And I guess the last one for me is, would you be able to provide an update on your activities in the Ontario nuclear market? I know you mentioned the CNL project in Chalk River is expected to be converted into backlog in half 1. And I was wondering, how quickly does that work ramp up? Is it expected to be...

T
Terrance Lloyd McKibbon
President, CEO & Director

Well, you can imagine that being a complex nuclear lab, it's probably a little slower evolution with materials and things like that. So I'd say the ramp-up would be slower than a typical construction project just because you're going through a lot of permitting and a lot of things like that. So I'd say it's probably slower than other activities. We've been working through this IPD model, which is a very effective model for this type of work, where you have really complex delivery and it's been really effective. We have a number of IPD projects now in Canada that we're using. We like this model. It's very similar to alliance-type models because -- and I think any time you do a project with complexity of scale, if you can have the construction team on the front end of it for a significant period of time, you're spending a lot of time refining the design and whatnot. So -- but beyond that, other nuclear sites, we're pretty much on every nuclear site in Ontario with some level of activity, ebbs and flows, depends on timing of things.
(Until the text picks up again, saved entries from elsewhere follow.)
Estimated by a model fitted to DFT

Formula  Symmetry  System  Functional  Result
monoclinic HfO2  P21/c  Ti on Hf's site next to interstitial Cu  ML-predicted HSE06  binding energy for (Ti_Hf-Cu_i)[+1] formed from Ti_Hf[0] + Cu_i[+1] (positive if bound) 0.41 eV
GaN  -  Zr_Ga-C_Ga associate  ML-predicted HSE06  binding energy for (C_Ga-Zr_Ga)[0] formed from C_Ga[+1] + Zr_Ga[+1] + 2 e⁻ (positive if bound) 0.79 eV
Estimated by a model fitted to DFT

| Crystal | Method | Remark | Work per unit area to separate the interface into two free surfaces [J m⁻²] |
|---|---|---|---|
| Fm-3m Au(100) on P4mm BaTiO3(110) | ML-predicted r2SCAN+rVV10 | this method failed a lab check: work of separation | 0.77 |
| I4mm BaSrTi2O6(100) [perovskite (110)] on P63mc GaN(11-20) | ML-predicted r2SCAN+rVV10 | - | 1.19 |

Estimated by a model fitted to DFT

compound; case; method; Eb ((Ga(Si)–vanadium(i))[-] from Ga(Si)[-] + vanadium(i)[0], positive = bound) [eV]
4H-CSi; complex formed by a substitutional Ga impurity at the Si site and vanadium at an interstitial site; ML-HSE06; 0.27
Surrogate-model predictions

At the estimated r2SCAN+rVV10 level, Li(110)/TiB(101) (FeB type) (remark: this method has passed no lab check, and failed one on pairs that react) shows a work of separation of 2.5 J/m².

According to estimated r2SCAN+rVV10, L21 Co2MnSn(100) deposited on cubic Ir(111) has a work of separation of 5 J/m².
Machine-learning estimates, not calculations

At the ML-estimated HSE06 hybrid DFT level, chromium in an interstitial position neighboring zirconium-site titanium in monoclinic zirconium dioxide (remark: shallow levels aren't counted) shows an E(0/-1) - E_VBM of 4.25 eV.
At the ML-predicted HSE06 hybrid DFT level, Te on C's site next to interstitial H in 4H-SiC (space group P63mc) (remark: shallow levels aren't counted) shows an E(+3/+1) - E_VBM of 0.63 eV.
At the estimated HSE06 hybrid DFT level, Ga migration by the interstitial mechanism in AlAs (space group F-43m) (zinc-blende, charge 0) shows a migration barrier of 1.3 eV.
At the ML-HSE06 hybrid DFT level, Mn on Si's site next to O on N's site in Si2N2O (space group Cmc21) shows a binding energy (positive = bound) for Fermi level at the conduction band minimum of -0.88 eV.
At the surrogate HSE06 hybrid DFT level, lithium in an interstitial position neighboring a substitutional tellurium impurity in diamond-cubic germanium (space group Fd-3m) shows a binding energy (positive = bound) for neutral pair from neutral constituents of 0.06 eV.
According to ML-HSE06 hybrid DFT, As on F's site next to a vacancy of Ca in CaF2 (space group Fm-3m) (remark: shallow levels aren't counted) has an E_CBM - E(0/-1) of 4.85 eV.
At the surrogate HSE06 hybrid DFT level, copper in an interstitial position neighboring zinc-site tantalum in zinc-blende ZnSe shows a binding energy (positive = bound) for (Ta_{Zn}–Cuᵢ)[0] formed from Ta_{Zn}[-1] + Cuᵢ[+1] of 0.88 eV.
At the ML-predicted HSE06 hybrid DFT level, B on Hf's site next to Sc on Hf's site in monoclinic HfO2 (space group P21/c) (remark: shallow levels aren't counted) shows an E_CBM - E(0/-2) of 4.36 eV.
At the surrogate HSE06 hybrid DFT level, indium-site hafnium neighboring indium-site cadmium in cubic indium(III) oxide shows a binding energy (positive = bound) for (Cd_{In}–Hf_{In})[+1] formed from Cd_{In}[0] + Hf_{In}[+1] of 0.21 eV.
According to ML-predicted HSE06 hybrid DFT, gallium-site sodium neighboring gallium-site molybdenum in beta-gallium(III) oxide (space group C2/m) has a binding energy (positive = bound) for (Mo_{Ga}–Na_{Ga})[-1] formed from Mo_{Ga}[+1] + Na_{Ga}[-2] of 1.01 eV.
At the estimated HSE06 hybrid DFT level, Ga on Ge's site next to Mg on Ge's site in rutile GeO2 (space group P42/mnm) shows a binding energy (positive = bound) for (Ga_{Ge}–Mg_{Ge})[-3] formed from Ga_{Ge}[-1] + Mg_{Ge}[-2] of -0.84 eV.
At the surrogate HSE06 hybrid DFT level, boron-site zirconium neighboring boron-site carbon in h-boron nitride (space group P6₃/mmc) shows a binding energy (positive = bound) for (C_{B}–Zr_{B})[0] formed from C_{B}[0] + Zr_{B}[0] of 1.22 eV.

Machine-learning estimates, not calculations

| formula | space group | system | functional | remark | result |
|---|---|---|---|---|---|
| orthorhombic NiSi | Pnma | diffusion of the Mg_Si-V_Si complex | ML-DFT-r2SCAN | - | migration barrier 1.98 eV |
| ceria (CeO2) | Fm-3m | Sc on Ce's site next to a vacancy of Ce | ML-DFT-HSE06 | - | E_bind for (Sc_Ce-V_Ce)³⁻ from Sc_Ce⁻ + V_Ce²⁻ (isolated defects minus complex) 0.42 eV |
| monoclinic ZrO2 | P21/c | Cl on O's site next to interstitial N | ML-DFT-HSE06 | shallow levels aren't counted | (4+/3+) transition level below the conduction band 4.09 eV |
| bixbyite Y2O3 | Ia-3 | diffusion of the I_O-V_O complex, +1 charge state | surrogate DFT-HSE06 | - | migration barrier 3.13 eV |
| monoclinic InGaZnO4 | P2/m | defect pair of Be on the Ga site and Mg on the Zn site (Be_Ga–Mg_Zn), ordered arrangement of the alloy atoms | estimated DFT-HSE06 | shallow levels aren't counted | acceptor ionization energy (0/−) 0.76 eV |
| β-Ga2O3 | C2/m | La on Ga's site next to Mo on Ga's site | ML-estimated DFT-HSE06 | shallow levels aren't counted | (+/0) donor level above the valence band 3.16 eV |
| GaN | - | defect pair of As on the Ga site and a N vacancy (As_Ga–V_N) | estimated DFT-HSE06 | - | E_bind for (As_Ga-V_N)⁺ from As_Ga⁰ + V_N⁺ (isolated defects minus complex) 1.6 eV |
| θ-Al2O3 | - | defect pair of Cd on the Al site and Zn on the Al site (Cd_Al–Zn_Al) | ML-estimated DFT-HSE06 | - | E_bind for Fermi level at the conduction band minimum (isolated defects minus complex) -0.52 eV |
| zinc-blende Si0.5Ge0.5 | F-43m | defect pair of a Cu interstitial and a H interstitial (Cu_i–H_i), ordered arrangement of the alloy atoms | ML-predicted DFT-HSE06 | - | E_bind for neutral pair from neutral constituents (isolated defects minus complex) 1.78 eV |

But I think we have a good résumé and continuing to explore new opportunities and obviously very robust demands in that sector across the various activities in nuclear in Ontario and Canada. But -- so we expect to be in that space for some period of time.

Operator

[Operator Instructions] There are no further questions at this time. I will now hand the call back over to Mr. McKibbon for closing remarks.

T
Terrance Lloyd McKibbon
President, CEO & Director

Thank you again for participating in Bird Construction's Fourth Quarter and Fiscal 2019 Conference Call. We are pleased with the sequential quarter-over-quarter and year-over-year performance improvement and expect a more stable execution of our growing and more diversified backlog where the risk profile of backlog is more within our targeted range. We look forward to celebrating the century mark for our company with our clients, shareholders and employees through 2020. As always, Wayne and I are available if additional information is required, so please do not hesitate to get in touch with us. Have a nice day. Thank you.

Operator

This concludes today's conference call. You may disconnect your lines. Thank you for participating, and have a pleasant day.